Artspace

Michael Parekowhai

Michael Parekowhai

Ten Guitars

19 August - 4 September 1999

 
In the 1960s the guitar became a 'Happy Maori' trademark, the ultimate party instrument— everyone played. And the 'boom-chucka-boom-chucka' Maori strum, with the strumming hand damping the strings, was something distinctive. They say mimicry occurs where colonialism has done its work, but for Michael Parekowhai it was the Maori who colonised the guitar, not the other way round.

For his Ten Guitars show, Parekowhai has created ten customised hollow-body guitars, jazzed up with paua inlays reproducing classic Maori kowhaiwhai patterns, and branded 'Patriot' on their machine heads. These are flashy instruments for performers, entertainers, name artists, show-offs. The project is an obvious nod to Engelbert Humperdinck, whose song 'Ten Guitars' is an old Maori standard, having topped the Maori charts back in the 1960s. Promoting a utopian social ideal of playing together in harmony—a bicultural idea—the anthem is something Maori took to their hearts and claimed as their own. 'Sometimes I wonder if they could appropriate Duchamp in the same way', says Parekowhai.

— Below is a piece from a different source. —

Al2CaNi3 (P6/mmm) by ML-r2SCAN => average linear thermal expansivity at T = 300 K 11.4 ×10⁻⁶ K⁻¹
Ca3GeMgN4 (Pnna) by ML-r2SCAN => average linear thermal expansivity at T = 300 K 9.8 ×10⁻⁶ K⁻¹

When the artist was a boy, the model of the successful Maori - the Maori "done good" - was the performer, be it as entertainer (Dame Kiri and Sir Howard Morrison) or athlete (particularly rugby players). There's something of this concern for showmanship recalled in Parekowhai's own performance as an artist here, the consumate crafting of the guitars, their presentation as top-of-the-range—export quality. And the guitars are made to be played. In fact Parekowhai opened the project with a performance by the 'guitar orchestra' Gitbox reprising the Quin-Tikis' number from the 1960s rock-road movie Don't Let it Get You. This teddy-boy Maori guitar band exemplified the utopian play-together spirit of Ten Guitars quite literally: one person picking and another fingering the notes on the same guitar—a virtuoso performance.

 

For sale as individuals, available to collectors, museums and musicians alike, Parekowhai's guitars have potentially different destinies. One may be played in church or by a pop star, another kept in a glass case. However there is always the possibility—and intention—that they be reunited, played together again at a different time and place. The idea of return is crucial. Parekowhai's Ten Guitars is utterly nostalgic, not for the good old days before the Pakeha showed up, but rather for the time just before the artist's birth, the 1960s, the time of the second Maori migration—Maori leaving their tribal areas, heading to the cities, and assimilating. It was a time when Maori, at least in representations like those in Don't Let it Get You, could apparently believe in both putting differences aside and retaining their selves.